The next convention before a new general election is scheduled for this coming August, and it is doubtful that the ‘Dems’ would risk taking so-called ‘dirty linen’ to that crucial forum within months of a new general election, in the face of a reunited and  seemingly re-energised Barbados Labour Party, under the leadership of Owen Arthur, a three-time Prime Minister.

‘No-confidence’ motion
In sharp contrast, Prime Minister Thomas is now facing a “no- confidence” motion in parliament later this month, filed by Opposition Leader and former Prime Minister Dr Keith Mitchell. While even some of Thomas’s known dissenting parliamentary colleagues could, as expected, deny the NNP such a “victory” and avoid a snap poll, what seems quite threatening for the Prime Minister is the likelihood of a no-confidence vote against his leadership at the NDC’s annual convention, scheduled for this July.

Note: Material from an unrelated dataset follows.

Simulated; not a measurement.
{"formula": "AgSbSeS", "space_group": "R3m", "property": "band gap", "method": {"name": "HSE06, without phonons or spin–orbit coupling, but for the values that name the coupling", "program": "dft", "known_error": "In our tests on 80 compounds of Cu or Ag, HSE06 missed the measured gap by 0.35 eV on average, and was usually too narrow."}, "notes": ["HSE06's band edges were sought on its k-mesh, at points where the ground state's bands lie at or near their edges, and where its own levels pointed to a narrower gap. So a place that symmetry doesn't fix is usually taken from those bands, and is only rough.", "The change that spin–orbit coupling makes to the gap is from HSE06 made self-consistent with it.", "Coordinates of k are in the reciprocal axes of the conventional cell."], "caution": "The crystal's structure or ground state is in some doubt; see the notes after the results.", "values": {"band_gap_eV": 1.63, "gap_type": "indirect", "valence_top_at": "near k = (0.33, 0.33, 0)", "conduction_bottom_at": "near k = (0.09, 0.09, 0)", "least_direct_gap_eV": 1.88, "least_direct_gap_at": "near k = (0.33, 0.33, 0)", "band_gap_with_spin_orbit_eV": 1.44, "least_direct_gap_with_spin_orbit_eV": 1.56}, "structure": {"cell": {"a": 4.585, "c": 17.434}, "sites": [["Ag", "3a", 0, 0, 0], ["Sb", "3a", 0, 0, 0.4993], ["Se", "3a", 0, 0, 0.3542], ["S", "3a", 0, 0, 0.8477]], "relaxed_in": "r²SCAN+rVV10", "starting_structure": "a calculated one from the Alexandria database"}, "ground_state": {"method": "r²SCAN+rVV10", "program": "dft", "energy_above_hull_meV_per_atom": 124, "band_gap_eV": 1.32, "band_gap_with_spin_orbit_eV": 1.17, "magnetic_order": "none"}, "notes_on_the_results": {"notes": ["The remaining notes are on the crystal's structure and ground state.", "Another structure of this formula, one from the Materials Project in space group P4/mmm, lies 33 meV per atom below the crystal."]}, "run_times": {"this_property": ["HSE06 single point with band energies, 2 runs (4 atoms): 10 s (49 k-points, bands at 3 k-points) and 23 s (196 k-points, bands at 5 k-points) on 16 vCPUs (AMD EPYC).", "HSE06+SOC single point with band energies (4 atoms, 49 k-points, bands at 3 k-points): 47 s on 16 vCPUs (AMD EPYC).", "Together these used 21 vCPU-minutes."]}}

Leading the open and quite bruising battle against Thomas’s leadership — in comparison to the political meanderings and indirect swipes at Stuart’s leadership by a few senior party and cabinet colleagues — is the flamboyant and quite influential General Secretary of the NDC, Peter David.

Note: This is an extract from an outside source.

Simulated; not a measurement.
{"formula": "Cu3SbSe4", "space_group": "I-42m", "property": "electric field gradients and quadrupole couplings", "method": {"name": "r²SCAN", "program": "dft", "known_error": "In our tests on 74 crystals, 83 quadrupole couplings of various elements lay typically 10% from the measured ones, and within 25% four times in five, though small ones can be far off."}, "notes": ["The gradients are for atoms at rest. Vzz is the tensor's principal value of largest size. A coupling is the size of eQVzz/h, for the isotope's tabulated quadrupole moment Q (Stone, IAEA, INDC(NDS)-0833, 2021). A site's number counts its element's sites in the structure's order.", "Spin–orbit coupling is left out, which can move the gradients at and beside Sb. In our tests it moved some heavy elements' by next to nothing, and Bi's in Bi₂Se₃ by over half.", "The remaining notes are on the crystal's structure and ground state.", "r²SCAN puts Cu's and Ag's filled d levels too high, so such a compound's gap is typically 0.6 to 1.1 eV too narrow, and can close."], "caution": "Some of these results are doubtful; see the notes after them.", "structure": {"cell": {"a": 5.664, "c": 11.286}, "sites": [["Cu", "2a", 0, 0, 0], ["Cu", "4d", 0, 0.5, 0.25], ["Sb", "2b", 0, 0, 0.5], ["Se", "8i", 0.2343, 0.2343, 0.1337]], "relaxed_in": "r²SCAN", "starting_structure": "a measured one from the Crystallography Open Database"}, "values": {"sites": {"Cu1": {"Vzz_1e21_V_per_m2": 1.97, "asymmetry": 0.0, "Vzz_axis": "along c", "isotope": "63Cu", "quadrupole_coupling_size_MHz": 10.5, "highest_NQR_line_MHz": 5.25}, "Cu2": {"Vzz_1e21_V_per_m2": -1.5, "asymmetry": 0.0, "Vzz_axis": "along c", "isotope": "63Cu", "quadrupole_coupling_size_MHz": 7.95, "highest_NQR_line_MHz": 3.98}, "Sb": {"Vzz_1e21_V_per_m2": 0.44, "asymmetry": 0.0, "isotope": "121Sb", "quadrupole_coupling_size_MHz": 5.75, "highest_NQR_line_MHz": 1.73}, "Se": {"Vzz_1e21_V_per_m2": 34.4, "asymmetry": 0.07}}}, "ground_state": {"method": "r²SCAN", "program": "dft", "energy_above_hull_meV_per_atom": 0, "magnetic_order": "none"}, "notes_on_the_results": {"notes": ["By Löwdin's projections, Cu1's d orbitals hold 9.77 electrons, and dxy + dx²−y² − (dxz + dyz)/2 − dz² is +0.05, with z along the axis of Vzz; Cu2's d orbitals hold 9.77 electrons, and dxy + dx²−y² − (dxz + dyz)/2 − dz² is −0.04, with z along the axis of Vzz. These counts move charge from anions to cations, so they compare only between sites with like neighbours, and to about 0.03 electron. A positive imbalance makes Vzz more positive, but uneven p orbitals, which aren't counted, often outweigh it.", "At Sb and Se, a coarser mesh of k-points may change the gradient by up to a quarter, or by 0.04 × 10²¹ V/m² where it is small.", "The remaining notes are on the crystal's structure and ground state.", "Learned potentials relaxed some other structures of this formula and put them higher, and DFT didn't calculate them, so one may still be lower."]}, "run_times": {"this_property": ["r²SCAN single point with electric field gradients (8 atoms, 2,304 k-points): 27 s on 16 vCPUs (Intel Xeon).", "r²SCAN single point with electric field gradients (8 atoms, 1,024 k-points): 27 s on 4 vCPUs (AMD EPYC).", "r²SCAN single point (8 atoms, 600 k-points): 28 s on 4 vCPUs (AMD EPYC).", "Together these used 11 vCPU-minutes."]}}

He tendered his resignation early last week to the Prime Minister as Tourism Minister, and is reputed to have decisive majority support on the party’s executive council.
Real and assumed differences apart about the degree of the internal leadership problems/challenges Stuart and Thomas are facing, what is now very much in the public domain is that both the governing DLP and NDC have quite difficult challenges to contend with ahead of their respective annual party convention prior to, a few months later, new general elections, with the opposition parties very much on the offensive for the return to State power.

Contrasting moods
While Stuart continues to downplay signals and suggestions emanating from among parliamentary and cabinet colleagues of more than leadership rumblings, across in Grenada, Thomas may well be fighting against the most threatening internal problems the NDC has had to contend with under his watch.
Yet, projecting confidence in his broadcast address, he announced Dr George Vincent as successor to Peter David as new Minister of Tourism, Civil Aviation and Culture, and assured the populace that “my government remains strong and we remain focused…”
Well, in party politics in multi-party parliamentary democracies, all things are possible—including one-term government surprises. Ask, for instance, the Jamaica Labour Party (JLP) that was humiliatingly defeated last December by the People’s National Party (PNP) without completing its first full-term.
The governing parties in Barbados and Grenada will be fervently hoping to avoid such a fate.